(Selected passage)

# # # # #

Strange Majik

Strange Majik recall classic rock with perfect hindsight on "20/20"

David Pattillo is something of a blues rock cult hero in New York City, but you could likely tell that from looking at him. Replete with hair well-below the shoulders and a flare for late 60s / early 70s fashion, his music under the moniker Strange Majik conjures up classic influences, which when channeled through a contemporary filter, become something else entirely that's wholly (and delightfully) weird. His latest offering 20/20 excels in this mishmash of past and present sounds, a psych-y, funky odyssey that reads like an alternate history Summer of Love wherein the public found out every batshit conspiracy theory of the time turned out to be true (as opposed to being declassified years later). And while Pattillo’s craft is in a five decade long tradition, his songwriting is very much of-the-times, which makes for an engaging cognitive dissonance — hearing Strange Majik groove under lyrics describing the breakbeat pace of modern living (“World On Fire”) and the surveillance state (“Whistleblower”) feels inherently anachronistic, a prediction of things yet to come hidden in dusty forgotten vinyl. Moreover, this combination of a modern worldview, a carefully curated mix of genera, and Pattillo's strange bent succeeds in making a rock and roll record that feels truly contemporary, a task that's no small feat these days. Play it loud, below. —Connor Beckett McInerney, photo by Ky DiGregorio 

   

Strange Majik’s music is vibrant, acidic rock and roll, plays Coney Island Baby 2.20

New York’s Strange Majik had no intention of reinventing the wheel on last year’s Channel T, an acidic tour de force of vintage rock and roll. The record has its fair share of winks and nods to the titans of yesteryear, primarily Jagger and Hendrix, never straying into territory we’d define as “experimental” by contemporary standards. That being said, Strange Majik’s intentional decision to hone their guitar chops and produce something very AM radio appropriate is part of the reason Channel T is the kickass album it is. There are no bells and whistles, no indie gimmicks that have become increasingly common as a means of cutting through the noise; it’s just impeccable, classic musicianship from start to finish.

# # # # #

Check these three statements against the Strange Majik text above, replying yes or no to each and quoting the words that decide it.
1. David Pattillo wears his hair short.
2. "Whistleblower" has lyrics describing the surveillance state.
3. Channel T relies on indie gimmicks.

(Entries supplied)
# # # # #

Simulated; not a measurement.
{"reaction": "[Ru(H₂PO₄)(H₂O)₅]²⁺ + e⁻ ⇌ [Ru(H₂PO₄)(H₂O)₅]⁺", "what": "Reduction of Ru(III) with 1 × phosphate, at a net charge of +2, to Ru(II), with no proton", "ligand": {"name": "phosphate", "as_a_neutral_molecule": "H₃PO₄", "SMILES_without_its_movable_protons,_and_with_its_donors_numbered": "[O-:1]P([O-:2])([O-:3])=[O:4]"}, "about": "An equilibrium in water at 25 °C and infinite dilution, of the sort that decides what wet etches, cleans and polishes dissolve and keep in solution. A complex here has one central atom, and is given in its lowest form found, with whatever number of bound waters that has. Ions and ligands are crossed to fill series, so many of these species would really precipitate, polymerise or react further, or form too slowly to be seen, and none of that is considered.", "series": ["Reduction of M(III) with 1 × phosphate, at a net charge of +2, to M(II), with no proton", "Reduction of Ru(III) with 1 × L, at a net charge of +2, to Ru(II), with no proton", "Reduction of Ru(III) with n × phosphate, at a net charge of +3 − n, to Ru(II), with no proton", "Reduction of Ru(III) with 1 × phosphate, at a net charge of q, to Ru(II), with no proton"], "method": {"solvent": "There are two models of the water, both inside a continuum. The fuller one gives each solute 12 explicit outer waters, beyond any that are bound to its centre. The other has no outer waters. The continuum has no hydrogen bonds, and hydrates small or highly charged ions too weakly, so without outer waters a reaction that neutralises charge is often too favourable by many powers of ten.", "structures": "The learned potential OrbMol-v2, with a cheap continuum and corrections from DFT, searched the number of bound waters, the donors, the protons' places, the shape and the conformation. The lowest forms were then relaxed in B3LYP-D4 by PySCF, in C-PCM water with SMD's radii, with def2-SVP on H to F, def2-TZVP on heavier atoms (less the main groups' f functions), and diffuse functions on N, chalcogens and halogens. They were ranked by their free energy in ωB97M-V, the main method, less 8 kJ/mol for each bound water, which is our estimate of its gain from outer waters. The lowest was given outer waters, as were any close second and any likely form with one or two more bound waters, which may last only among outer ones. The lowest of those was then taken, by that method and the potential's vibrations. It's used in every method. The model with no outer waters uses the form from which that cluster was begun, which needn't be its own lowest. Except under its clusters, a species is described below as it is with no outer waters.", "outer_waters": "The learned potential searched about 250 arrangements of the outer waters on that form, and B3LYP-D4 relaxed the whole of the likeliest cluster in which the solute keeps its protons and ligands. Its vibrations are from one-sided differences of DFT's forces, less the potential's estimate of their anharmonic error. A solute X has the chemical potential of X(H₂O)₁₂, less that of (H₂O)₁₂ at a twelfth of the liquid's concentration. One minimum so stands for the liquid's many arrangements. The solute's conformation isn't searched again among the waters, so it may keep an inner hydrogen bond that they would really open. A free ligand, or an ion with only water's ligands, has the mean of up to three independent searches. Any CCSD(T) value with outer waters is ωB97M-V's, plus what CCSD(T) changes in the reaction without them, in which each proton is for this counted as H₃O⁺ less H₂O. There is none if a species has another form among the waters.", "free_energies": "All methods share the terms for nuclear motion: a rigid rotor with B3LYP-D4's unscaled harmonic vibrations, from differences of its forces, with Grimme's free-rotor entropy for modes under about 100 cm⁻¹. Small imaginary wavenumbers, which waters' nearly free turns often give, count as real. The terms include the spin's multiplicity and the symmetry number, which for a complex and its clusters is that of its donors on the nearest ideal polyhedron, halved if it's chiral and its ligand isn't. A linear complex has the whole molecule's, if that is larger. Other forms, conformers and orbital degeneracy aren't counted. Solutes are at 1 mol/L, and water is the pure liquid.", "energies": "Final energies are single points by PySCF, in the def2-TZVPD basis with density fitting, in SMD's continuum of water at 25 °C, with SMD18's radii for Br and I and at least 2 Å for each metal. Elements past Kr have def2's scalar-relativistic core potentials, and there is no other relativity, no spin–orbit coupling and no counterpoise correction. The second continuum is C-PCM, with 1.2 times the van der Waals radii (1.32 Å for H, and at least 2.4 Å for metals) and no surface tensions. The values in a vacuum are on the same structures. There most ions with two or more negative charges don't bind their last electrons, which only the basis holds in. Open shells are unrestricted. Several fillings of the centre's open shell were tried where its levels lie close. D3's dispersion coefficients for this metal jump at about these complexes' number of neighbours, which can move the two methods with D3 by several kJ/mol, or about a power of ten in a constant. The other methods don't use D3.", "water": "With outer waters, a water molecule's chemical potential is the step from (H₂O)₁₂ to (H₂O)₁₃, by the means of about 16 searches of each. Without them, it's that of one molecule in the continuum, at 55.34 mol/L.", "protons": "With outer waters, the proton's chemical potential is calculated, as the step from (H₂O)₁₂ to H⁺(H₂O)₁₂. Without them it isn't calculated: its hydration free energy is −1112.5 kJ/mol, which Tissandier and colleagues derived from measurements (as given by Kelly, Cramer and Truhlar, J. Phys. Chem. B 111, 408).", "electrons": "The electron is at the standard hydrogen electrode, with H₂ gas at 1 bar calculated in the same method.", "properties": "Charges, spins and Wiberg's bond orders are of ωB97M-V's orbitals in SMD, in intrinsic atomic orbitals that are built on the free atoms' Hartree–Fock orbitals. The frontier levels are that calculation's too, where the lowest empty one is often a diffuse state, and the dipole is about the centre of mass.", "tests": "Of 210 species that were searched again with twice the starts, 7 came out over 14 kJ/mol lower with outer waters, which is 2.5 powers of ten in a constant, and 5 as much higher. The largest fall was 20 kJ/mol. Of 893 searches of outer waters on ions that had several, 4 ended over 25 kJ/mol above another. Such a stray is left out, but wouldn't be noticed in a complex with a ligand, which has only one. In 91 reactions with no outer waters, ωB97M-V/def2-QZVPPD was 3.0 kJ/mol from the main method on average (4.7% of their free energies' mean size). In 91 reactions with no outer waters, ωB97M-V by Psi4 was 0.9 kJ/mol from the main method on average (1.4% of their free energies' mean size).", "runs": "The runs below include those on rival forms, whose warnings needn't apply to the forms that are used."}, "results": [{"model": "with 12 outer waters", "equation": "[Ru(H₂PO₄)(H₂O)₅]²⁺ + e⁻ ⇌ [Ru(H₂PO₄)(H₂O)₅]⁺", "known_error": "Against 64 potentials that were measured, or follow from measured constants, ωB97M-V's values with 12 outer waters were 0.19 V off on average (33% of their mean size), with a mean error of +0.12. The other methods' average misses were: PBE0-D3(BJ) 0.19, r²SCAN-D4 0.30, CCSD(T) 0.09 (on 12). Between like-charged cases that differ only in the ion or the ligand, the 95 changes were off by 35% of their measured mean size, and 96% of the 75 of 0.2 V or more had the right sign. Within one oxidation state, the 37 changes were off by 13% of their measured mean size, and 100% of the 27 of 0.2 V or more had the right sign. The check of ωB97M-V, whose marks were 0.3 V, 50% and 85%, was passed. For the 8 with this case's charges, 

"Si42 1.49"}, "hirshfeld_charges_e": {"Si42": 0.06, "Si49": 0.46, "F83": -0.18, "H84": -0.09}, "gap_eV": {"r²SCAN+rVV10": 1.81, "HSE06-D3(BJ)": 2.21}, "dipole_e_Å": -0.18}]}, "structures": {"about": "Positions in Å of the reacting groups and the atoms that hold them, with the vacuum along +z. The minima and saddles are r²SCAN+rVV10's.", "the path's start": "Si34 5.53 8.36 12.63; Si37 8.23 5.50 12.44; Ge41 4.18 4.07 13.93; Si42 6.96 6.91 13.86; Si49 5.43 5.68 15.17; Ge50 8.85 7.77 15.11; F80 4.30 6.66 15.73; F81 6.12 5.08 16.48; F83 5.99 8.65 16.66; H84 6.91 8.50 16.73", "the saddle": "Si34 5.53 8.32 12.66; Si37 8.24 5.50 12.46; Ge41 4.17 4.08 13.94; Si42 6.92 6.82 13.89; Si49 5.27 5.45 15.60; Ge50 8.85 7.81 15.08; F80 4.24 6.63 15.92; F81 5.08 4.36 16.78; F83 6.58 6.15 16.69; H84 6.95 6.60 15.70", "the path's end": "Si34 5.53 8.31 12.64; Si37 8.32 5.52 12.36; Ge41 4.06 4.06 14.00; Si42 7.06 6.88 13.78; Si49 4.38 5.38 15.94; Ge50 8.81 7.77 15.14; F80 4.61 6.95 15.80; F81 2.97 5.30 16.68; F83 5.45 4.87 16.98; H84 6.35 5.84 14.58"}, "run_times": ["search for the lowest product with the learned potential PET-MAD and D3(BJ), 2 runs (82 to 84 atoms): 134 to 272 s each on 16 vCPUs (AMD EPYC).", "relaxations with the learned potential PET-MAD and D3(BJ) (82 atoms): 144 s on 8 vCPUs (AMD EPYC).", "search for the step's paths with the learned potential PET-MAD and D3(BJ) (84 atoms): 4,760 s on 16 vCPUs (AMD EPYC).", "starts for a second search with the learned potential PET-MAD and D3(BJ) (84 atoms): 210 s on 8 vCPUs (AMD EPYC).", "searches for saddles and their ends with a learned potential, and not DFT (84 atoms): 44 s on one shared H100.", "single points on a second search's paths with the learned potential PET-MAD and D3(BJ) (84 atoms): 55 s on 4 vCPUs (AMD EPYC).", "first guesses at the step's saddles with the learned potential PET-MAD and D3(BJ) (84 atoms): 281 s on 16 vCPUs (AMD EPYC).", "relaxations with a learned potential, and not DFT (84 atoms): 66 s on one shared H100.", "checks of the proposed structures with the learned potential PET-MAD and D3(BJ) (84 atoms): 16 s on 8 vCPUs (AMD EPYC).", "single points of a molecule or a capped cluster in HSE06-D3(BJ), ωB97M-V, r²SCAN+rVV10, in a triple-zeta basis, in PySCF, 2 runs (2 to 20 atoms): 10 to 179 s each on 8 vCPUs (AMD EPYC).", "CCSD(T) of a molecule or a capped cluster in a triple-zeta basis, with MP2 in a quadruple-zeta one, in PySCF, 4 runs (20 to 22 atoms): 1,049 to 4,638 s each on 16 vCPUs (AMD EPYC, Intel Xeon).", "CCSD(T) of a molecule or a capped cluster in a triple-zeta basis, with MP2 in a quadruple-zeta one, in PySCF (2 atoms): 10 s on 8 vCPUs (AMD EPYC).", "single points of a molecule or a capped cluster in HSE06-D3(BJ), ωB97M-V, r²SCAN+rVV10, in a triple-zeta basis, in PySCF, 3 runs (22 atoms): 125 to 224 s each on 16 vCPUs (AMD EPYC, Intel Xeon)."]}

# # # # #

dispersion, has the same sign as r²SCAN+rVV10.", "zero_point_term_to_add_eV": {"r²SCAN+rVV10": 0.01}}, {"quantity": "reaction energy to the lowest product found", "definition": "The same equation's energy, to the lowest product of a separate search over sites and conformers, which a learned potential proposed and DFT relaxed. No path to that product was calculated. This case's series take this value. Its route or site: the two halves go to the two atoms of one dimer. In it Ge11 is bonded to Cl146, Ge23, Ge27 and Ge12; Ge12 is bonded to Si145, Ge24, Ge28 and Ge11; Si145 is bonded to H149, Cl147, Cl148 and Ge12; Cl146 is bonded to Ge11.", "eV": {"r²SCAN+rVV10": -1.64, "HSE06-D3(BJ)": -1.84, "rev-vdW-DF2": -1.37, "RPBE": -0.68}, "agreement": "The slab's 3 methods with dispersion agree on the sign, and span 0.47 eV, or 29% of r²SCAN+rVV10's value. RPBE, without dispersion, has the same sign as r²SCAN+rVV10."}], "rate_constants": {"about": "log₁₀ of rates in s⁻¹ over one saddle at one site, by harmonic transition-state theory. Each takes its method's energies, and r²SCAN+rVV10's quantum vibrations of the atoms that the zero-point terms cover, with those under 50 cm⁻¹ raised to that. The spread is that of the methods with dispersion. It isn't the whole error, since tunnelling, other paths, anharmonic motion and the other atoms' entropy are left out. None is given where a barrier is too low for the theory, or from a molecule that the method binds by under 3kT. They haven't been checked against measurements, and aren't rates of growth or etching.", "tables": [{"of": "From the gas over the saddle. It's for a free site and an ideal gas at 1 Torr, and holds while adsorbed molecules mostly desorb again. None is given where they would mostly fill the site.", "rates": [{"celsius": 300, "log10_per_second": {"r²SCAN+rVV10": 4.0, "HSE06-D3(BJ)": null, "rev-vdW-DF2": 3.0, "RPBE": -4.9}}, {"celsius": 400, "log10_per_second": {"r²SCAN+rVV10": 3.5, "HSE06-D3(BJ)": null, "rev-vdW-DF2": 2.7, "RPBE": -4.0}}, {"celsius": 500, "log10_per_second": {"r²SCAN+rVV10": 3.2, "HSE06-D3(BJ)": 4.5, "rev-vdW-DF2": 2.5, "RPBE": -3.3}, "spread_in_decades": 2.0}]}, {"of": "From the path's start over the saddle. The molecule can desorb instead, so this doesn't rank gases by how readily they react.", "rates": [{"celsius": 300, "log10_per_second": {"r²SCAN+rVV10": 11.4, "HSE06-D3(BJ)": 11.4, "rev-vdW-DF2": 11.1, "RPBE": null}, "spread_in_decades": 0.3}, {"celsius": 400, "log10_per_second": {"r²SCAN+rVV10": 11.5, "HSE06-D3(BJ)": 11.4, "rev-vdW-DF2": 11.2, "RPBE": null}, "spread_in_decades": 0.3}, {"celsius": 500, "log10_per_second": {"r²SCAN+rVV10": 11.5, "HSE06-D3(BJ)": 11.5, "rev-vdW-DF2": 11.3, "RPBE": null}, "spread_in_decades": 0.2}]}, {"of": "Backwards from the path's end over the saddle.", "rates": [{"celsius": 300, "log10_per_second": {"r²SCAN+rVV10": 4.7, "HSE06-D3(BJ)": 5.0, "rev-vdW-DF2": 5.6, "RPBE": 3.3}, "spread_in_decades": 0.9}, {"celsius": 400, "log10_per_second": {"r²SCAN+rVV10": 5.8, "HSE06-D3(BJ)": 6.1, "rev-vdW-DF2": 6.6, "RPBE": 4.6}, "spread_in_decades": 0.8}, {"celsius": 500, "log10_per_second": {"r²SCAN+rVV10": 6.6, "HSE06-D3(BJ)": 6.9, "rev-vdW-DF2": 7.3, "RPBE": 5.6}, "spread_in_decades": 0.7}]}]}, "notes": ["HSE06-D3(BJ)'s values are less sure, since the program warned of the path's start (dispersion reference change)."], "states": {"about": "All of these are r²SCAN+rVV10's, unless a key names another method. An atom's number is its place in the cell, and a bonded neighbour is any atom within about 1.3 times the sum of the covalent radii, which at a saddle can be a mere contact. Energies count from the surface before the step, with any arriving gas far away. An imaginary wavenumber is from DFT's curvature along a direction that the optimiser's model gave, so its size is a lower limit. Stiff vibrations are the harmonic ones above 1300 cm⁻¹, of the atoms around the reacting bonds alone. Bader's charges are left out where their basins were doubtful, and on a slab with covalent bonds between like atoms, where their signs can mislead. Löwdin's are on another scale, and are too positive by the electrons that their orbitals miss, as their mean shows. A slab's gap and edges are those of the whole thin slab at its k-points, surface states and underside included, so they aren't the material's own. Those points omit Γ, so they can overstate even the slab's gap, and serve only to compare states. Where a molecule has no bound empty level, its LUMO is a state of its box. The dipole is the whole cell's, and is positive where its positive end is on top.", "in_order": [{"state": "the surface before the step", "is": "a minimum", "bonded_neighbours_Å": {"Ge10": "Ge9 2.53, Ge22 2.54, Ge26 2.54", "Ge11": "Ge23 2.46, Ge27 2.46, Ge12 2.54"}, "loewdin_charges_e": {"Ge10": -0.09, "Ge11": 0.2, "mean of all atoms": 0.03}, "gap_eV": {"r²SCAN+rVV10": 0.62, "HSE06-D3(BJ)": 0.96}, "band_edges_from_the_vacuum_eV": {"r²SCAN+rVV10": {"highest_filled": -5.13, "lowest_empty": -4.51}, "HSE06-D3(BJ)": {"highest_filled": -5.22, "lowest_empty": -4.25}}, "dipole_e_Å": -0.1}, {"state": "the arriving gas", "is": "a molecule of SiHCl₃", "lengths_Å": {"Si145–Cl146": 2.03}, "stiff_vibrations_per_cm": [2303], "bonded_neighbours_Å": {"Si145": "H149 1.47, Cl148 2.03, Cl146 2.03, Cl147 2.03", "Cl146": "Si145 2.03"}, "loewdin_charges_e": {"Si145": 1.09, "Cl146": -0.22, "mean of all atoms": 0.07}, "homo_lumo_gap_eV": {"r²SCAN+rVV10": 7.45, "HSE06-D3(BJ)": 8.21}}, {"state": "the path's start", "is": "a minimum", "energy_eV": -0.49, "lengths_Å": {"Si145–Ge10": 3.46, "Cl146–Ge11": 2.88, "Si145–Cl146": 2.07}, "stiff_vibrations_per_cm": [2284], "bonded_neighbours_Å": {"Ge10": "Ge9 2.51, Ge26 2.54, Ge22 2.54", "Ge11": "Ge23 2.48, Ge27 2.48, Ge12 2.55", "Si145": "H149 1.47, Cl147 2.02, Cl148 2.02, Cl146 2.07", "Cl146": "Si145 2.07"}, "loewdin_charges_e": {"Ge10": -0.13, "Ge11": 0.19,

# # # # #

(Your response)
1. No: "hair well-below the shoulders"
2. Yes: "lyrics describing the breakbeat pace of modern living (“World On Fire”) and the surveillance state (“Whistleblower”)"
3. No: "There are no bells and whistles, no indie gimmicks"